Wanting Dad back is as futile as wanting to climb a ladder to photograph the earth. It isn’t going to happen, is it? What am I going to lean it up against?
When I moved back home I had no idea how I’d struggle to keep up with a couple of septuagenarians. Why didn’t they go to bed earlier like normal old people? Why did my socks disappear and then suddenly turn back up again a few months later? And why didn’t I foresee conversations with Dad about what to do straight after his imminent death?
Being a minister, he dealt with the sick and the dying on a regular basis, and with experience came knowledge. Even as he weakened throughout last year’s bleak midsummer he was thoughtful and practical. Unnervingly so at times. “You’ll need to get several Death Certificates,” he imparted his wisdom to me, “they won’t take copies, you know”

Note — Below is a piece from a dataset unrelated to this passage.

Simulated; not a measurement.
{"formula": "B2AsP", "space_group": "P-4m2", "property": "point defect", "of": {"defect": "As on B's site"}, "method": {"name": "r²SCAN supercell at one k-point, searched from several starting structures in PBEsol, corrected for its size, and set against HSE06's band edges", "program": "VASP 6.6.1, with our DFT code for the band edges and the permittivity, and pydefect 0.10.1 for the correction"}, "notes": ["Charges from +2 to −2 were calculated, in a supercell of 68 atoms whose images lie 9.9 Å apart. There, at one mean-value k-point, away from Γ, VASP relaxed 18 defect structures with PBEsol, and then, with r²SCAN, the best at each charge that the defect held. A relaxation stops, often at its first step in the second functional, once it is predicted to gain under 4 meV more in the first or 8 meV in the second, and that gain is counted. One that runs out of steps may have up to 50 meV left. The size correction (after Kumagai and Oba) uses a static permittivity of 9.1 to 9.2 by axis.", "The remaining notes are on the crystal's structure and ground state.", "The gap in r²SCAN is typically 20 to 30% too narrow, by our tests."], "caution": "Some of these results are doubtful; see the notes after them.", "values": {"host_band_gap_eV": 1.8, "stable_charges": [2, 1, 0], "transition_levels": [{"charges": "+2/+1", "above_valence_band_eV": 0.85, "below_conduction_band_eV": 0.96}, {"charges": "+1/0", "above_valence_band_eV": 1.38, "below_conduction_band_eV": 0.43}], "formation_energy_with_fermi_level_at_valence_band_top_eV": {"+2": 2.11, "+1": 2.96, "0": 4.34, "-1": 6.71}, "formation_energy_with_fermi_level_in_mid_gap_eV": 3.86, "growth_for_these_energies": {"favours_the_defect": "most", "chemical_potentials_from_elements_at_0_K_eV": {"As": 0.0, "B": -0.26}, "in_equilibrium_with": ["the phases into which the crystal would decompose, in its place", "elemental As", "solid BP from the Materials Project", "solid B₆P from the Materials Project"]}, "unpaired_electrons": {"+2": 0, "+1": 1, "0": 0}, "capture_of_a_carrier": {"charge_before": 2, "captures": "electron", "zero_phonon_line_eV": 0.96, "relaxation_energy_eV": 0.19, "mean_phonon_energy_meV": 46, "huang_rhys_factor": 4.2, "classical_barrier_to_nonradiative_capture_eV": 0.78, "emission_peak_if_radiative_eV": 0.77, "emission_width_at_300_K_eV": 0.26}}, "structure": {"cell": {"a": 3.293, "c": 4.661}, "sites": [["B", "2g", 0, 0.5, 0.2624], ["As", "1a", 0, 0, 0], ["P", "1c", 0.5, 0.5, 0.5]], "relaxed_in": "r²SCAN", "starting_structure": "a calculated one from the Alexandria database"}, "ground_state": {"method": "r²SCAN", "program": "our DFT code", "energy_above_hull_meV_per_atom": 29, "magnetic_order": "none"}, "notes_on_the_results": {"notes": ["Aligned by the mean electrostatic potential, HSE06's valence-band top lies 0.34 eV below r²SCAN's, and its conduction-band bottom 0.16 eV above r²SCAN's, whose gap is 1.31 eV with the supercell's settings. Unless it is said below, a deep level stays put while those edges move, so its depth changes by that edge's shift.", "At a charge of +2, it has 2 P at 2.24 Å and 2 As at 2.30 Å, where B had 2 P at 1.98 Å and 2 As at 2.05 Å. At a charge of +1, with one unpaired electron and 57% of the atoms' spin on two P and one As, it has 2 P at 2.30 Å and 2 As at 2.32 Å, where B had 2 P at 1.98 Å and 2 As at 2.05 Å. At a charge of 0, it has 2 P at 2.32 to 2.39 Å and 2 As at 2.34 Å, where B had 2 P at 1.98 Å and 2 As at 2.05 Å.", "These energies put the crystal 29 meV per atom above its competing phases of other formulas, which is within the functional's error, so it is taken as level with them, which narrows the chemical potentials' range or fixes them.", "At a charge of +2 the defect can capture an electron from the conduction-band bottom, which frees 0.96 eV. The atoms then move, by 1.2 amu^½ Å in mass-weighted distance, and give 0.19 eV to phonons, so the emission peaks at 0.77 eV. By the forces that set off that motion, the phonons' mean energy is 46 meV, and so the Huang–Rhys factor is 4.2. That makes the band 0.22 eV wide at half its height in the cold, and 0.26 eV at 300 K. The two states' parabolas cross 0.78 eV up, which is the classical barrier to capture without light. Any error in HSE06's gap passes into these energies. Stiff modes rule the phonons' mean energy, so the Huang–Rhys factor is a lower bound. In our tests in GaN, this method's emission peaks were 0.15 to 0.9 eV too low.", "With the Fermi level at the valence-band top, the formation energy is 9.47 eV at a charge of −2. By these runs that charge is never stable, and in a larger cell the defect may not keep it.", "The supercell's shape and volume were held, and the strain around this As reaches its images, so the formation energies may be too high or too low.", "At a charge of −1, where it isn't stable, the last carriers may be the band's own, which only so small a cell holds near the defect. Only the nearest neighbours are listed, so longer bonds may be left out."], "on_the_method": {"known_error": "This sort of defect wasn't checked systematically, but donors' levels deeper than 0.1 eV were 0.4 eV from measured ones on average, and anion vacancies' 0.6 eV; formation energies were 0.5 eV off for Schottky and Frenkel pairs, nearly all in halides, and a like calculation of neutral oxygen vacancies was 0.8 eV off."}}, "run_times": {"this_property": ["Our DFT code, r²SCAN single point (4 atoms, 245 k-points): 5 s on 4 vCPUs (Intel Xeon).", "Our DFT code, HSE06 single point with band energies (4 atoms, 256 k-points, bands at 3 k-points): 16 s on 16 vCPUs (Intel Xeon).", "Our DFT code, r²SCAN single point with band energies (4 atoms, 567 k-points, bands at 4 k-points): 7 s on 4 vCPUs (Intel Xeon).", "Our DFT code, r²SCAN DFPT Γ-point phonons, permittivity and Born charges with their ground state (4 atoms, 490 k-points, 1,690-point k-mesh for the density and further k-points of its own for the field's response): 53 s on 4 vCPUs (AMD EPYC).", "pydefect, finite-size charge corrections, 19 runs: 2 to 3 s each on 4 vCPUs (AMD EPYC), summing to 48 s.", "Its runs, timed or not, include those on the perfect crystal, and any on an element, but not those behind its hull of competing phases."]}}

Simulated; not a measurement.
{"formula": "V6NiRh5", "space_group": "Immm", "property": "orbital make-up of the electronic states", "method": {"name": "r²SCAN, with Löwdin's projections of the states", "program": "our DFT code", "known_error": "In our tests on 61 crystals, our DFT code and VASP agreed within 0.05 eV on a centre and 1 point on a share nine times in ten, but another choice of orbitals often changes a share by 10 to 60% of itself, and typically moves a centre by 0.1 eV, or by 0.3 for an early metal's d and 0.7 for a metal's p."}, "notes": ["Our DFT code projects the states on free atoms' orbitals, made orthogonal by Löwdin's method, and our own script averages over energy, so counts and shares are approximate.", "A shell's centre is the mean energy of the middle 80% of its filled states, over all its element's atoms, and its marks are the means around their 10% and 90% points. Its count includes its share of the bonds, so a formally empty shell has one too.", "Energies are from the Fermi level, and states are counted down to −12 eV, or −17 for V 3d. A shell may have gaps between its marks, so its centre is a mean and needn't be a level. Weight in a distant band can pull a mark far out, and the centre too.", "Densities of states are of both spins, and are converged to about 5%, except beside narrow peaks and in dips. Those at the Fermi level are averaged over about 0.1 eV, so beside a steep edge they take in its tail.", "The rest of the states lies in shells that aren't named, such as most elements' outer s, or in no orbital, as between the atoms. Most metals' empty p shells aren't projected on, so their neighbours' counts and shares take in part of that weight.", "The remaining notes are on the crystal's structure and ground state.", "r²SCAN can give a metal moments that are too large, or that the real one lacks, and can choose the wrong order."], "caution": "The crystal's structure or ground state is in some doubt; see the notes after the results.", "values": {"filled_shells": {"V 3d": {"electrons_per_atom": 3.8, "centre_eV": -1.98, "lower_mark_eV": -4.6, "upper_mark_eV": -0.3}, "Ni 3d": {"electrons_per_atom": 8.8, "centre_eV": -2.24, "lower_mark_eV": -3.9, "upper_mark_eV": -1.0}, "Rh 4d": {"electrons_per_atom": 8.2, "centre_eV": -3.3, "lower_mark_eV": -4.9, "upper_mark_eV": -1.3}}, "states_at_the_fermi_level_per_eV_per_atom": 0.75, "mean_states_per_eV_per_atom_in_ranges_from_the_fermi_level": {"−1.5 to 0 eV": 1.12, "−0.3 to 0 eV": 0.94, "0 to 0.3 eV": 0.72, "0 to 1.5 eV": 1.14}, "shares_at_the_fermi_level_percent": {"V 3d": 66, "Rh 4d": 19, "Ni 3d": 4, "the rest": 12}, "states_at_the_fermi_level_per_eV_per_atom_of_its_element": {"V 3d": 0.99, "Ni 3d": 0.32, "Rh 4d": 0.34}}, "structure": {"cell": {"a": 3.8, "b": 7.274, "c": 11.476}, "sites": [["V", "4g", 0, 0.2469, 0], ["V", "8l", 0, 0.2512, 0.338], ["Ni", "2b", 0, 0.5, 0.5], ["Rh", "2c", 0.5, 0.5, 0], ["Rh", "4i", 0, 0, 0.1601], ["Rh", "4j", 0.5, 0, 0.3305]], "relaxed_in": "r²SCAN", "starting_structure": "a calculated one from the Alexandria database"}, "ground_state": {"method": "r²SCAN", "program": "our DFT code", "energy_above_hull_meV_per_atom": 35, "magnetic_order": "antiferromagnetic", "kind_of_order_is_decided_in_this_method": false}, "notes_on_the_results": {"notes": ["Within 1.5 eV of the Fermi level the density of states, per eV and atom and averaged over about 0.1 eV, is highest (1.58) at +1.25 eV. Within 1.5 eV of the Fermi level it is lowest (0.70) at +0.10 eV.", "The remaining notes are on the crystal's structure and ground state.", "The magnetic order is undecided, since the lowest states are too close to rank with confidence.", "In its magnetic order, a distortion shifts atoms by up to 0.02 Å, which is averaged out in the structure that is given."]}, "run_times": {"this_property": ["Our DFT code, r²SCAN single point with density of states (24 atoms, 6×6×6 k-mesh, 1,210-point k-mesh for the density of states, spin-polarised): 5.3 min on 16 vCPUs (AMD EPYC)."]}}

Uncomfortable though it was, we made a few finishing touches to a life that once was.
At the Office of Births, Deaths, and Marriages, my siblings and I used the information we’d gleaned, falling over ourselves to outbid one another for more and more Death Certificates. We eventually came away with ten. And when the body that Dad had lugged around with him for 78 years was finally laid to rest, we were prepared for anything . . .
Most of our returning correspondence from the bigger wheels of finance and government said something to the effect of, “Thank you for sending us the death certificate which we are now returning to you with our letter.”
Needless to say we still have ten even now. Just goes to show, the more you learn the less you know.
Trying to sell Death Certificates, even with Correction Fluid, is as futile as wanting to climb a ladder to photograph the earth. It isn’t going to happen, is it? What am I going to lean it up against?